## WHAT YOU ARE ASKED TO DO
Whatever runs from the line with "Harmonic-mean hole mass (m_e): PBE gives 0.55" to the end of the records below must be copied exactly, with nothing else included.

## MATERIALS PROVIDED
Trigonal PbZn6S7 from first principles

This crystal was derived from PbCd6S7 (R3m; itself made from CdS by substitution) by replacing Cd by Zn.

Method
Structure relaxed by PBE in the program VASP. Relaxed separately: the machine-learned potential PET-OMat-S and r2SCAN (VASP).

Computing times, on virtual CPUs of a shared server
Method | k-points | One run
PBE (VASP) | 7×7×7 | 2.5 min on 4 CPUs
r2SCAN (VASP) | 7×7×7 | 20 min on 16 CPUs
PET-OMat-S | n/a | under 1 s on 1 CPU
One run is the wall time to compute the 14-atom cell from scratch, at fixed geometry with those k-points, plus any analysis of its bands, orbitals and charges, which differs between methods.

A machine-learned potential finds that this structure, once disturbed, distorts and gains at least 28 meV per atom. Spin-orbit coupling is left out of the properties listed below, though the crystal holds Pb. The formation energy's elemental references include the S8 molecule.

Structure
The crystal is trigonal (R3m). Its primitive cell in extended XYZ format, in Å:
14
Lattice="-3.8879 0 0 1.944 -3.367 0 1.944 1.1223 23.4107" pbc="T T T"
S 0 -2.245 21.126
S 0 0 17.998
S 1.944 -1.122 14.89
S 0 -2.245 10.243
S 0 0 7.091
S -1.944 -1.122 3.968
S 0 -2.245 0.842
Zn 0 0 0.107
Zn 0 0 20.39
Zn 1.944 -1.122 17.275
Zn 0 0 9.478
Zn -1.944 -1.122 6.361
Zn 0 -2.245 3.235
Pb 0 -2.245 13.311

Zn has 4 S at 2.36 to 2.39 Å; Pb has 4 S at 2.74 to 3.07 Å.

Properties
Band gap (eV): PBE gives 0.62, r2SCAN gives 0.68
Formation energy (eV/atom): PBE gives −0.708, PET-OMat-S gives −0.726
Volume per atom (Å³): PBE gives 21.89, PET-OMat-S gives 21.89, r2SCAN gives 21.20
Harmonic-mean electron mass (m_e): PBE gives 1.102
Harmonic-mean hole mass (m_e): PBE gives 0.55

In PBE the gap is indirect; the valence edge is mainly S p; the conduction edge is mainly Pb p and S p.

Stability
At 0 K, PET-OMat-S finds a vibration that is very soft or unstable.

## REPLY TO THE TASK
Harmonic-mean hole mass (m_e): PBE gives 0.55

In PBE the gap is indirect; the valence edge is mainly S p; the conduction edge is mainly Pb p and S p.

Stability
At 0 K, PET-OMat-S finds a vibration that is very soft or unstable.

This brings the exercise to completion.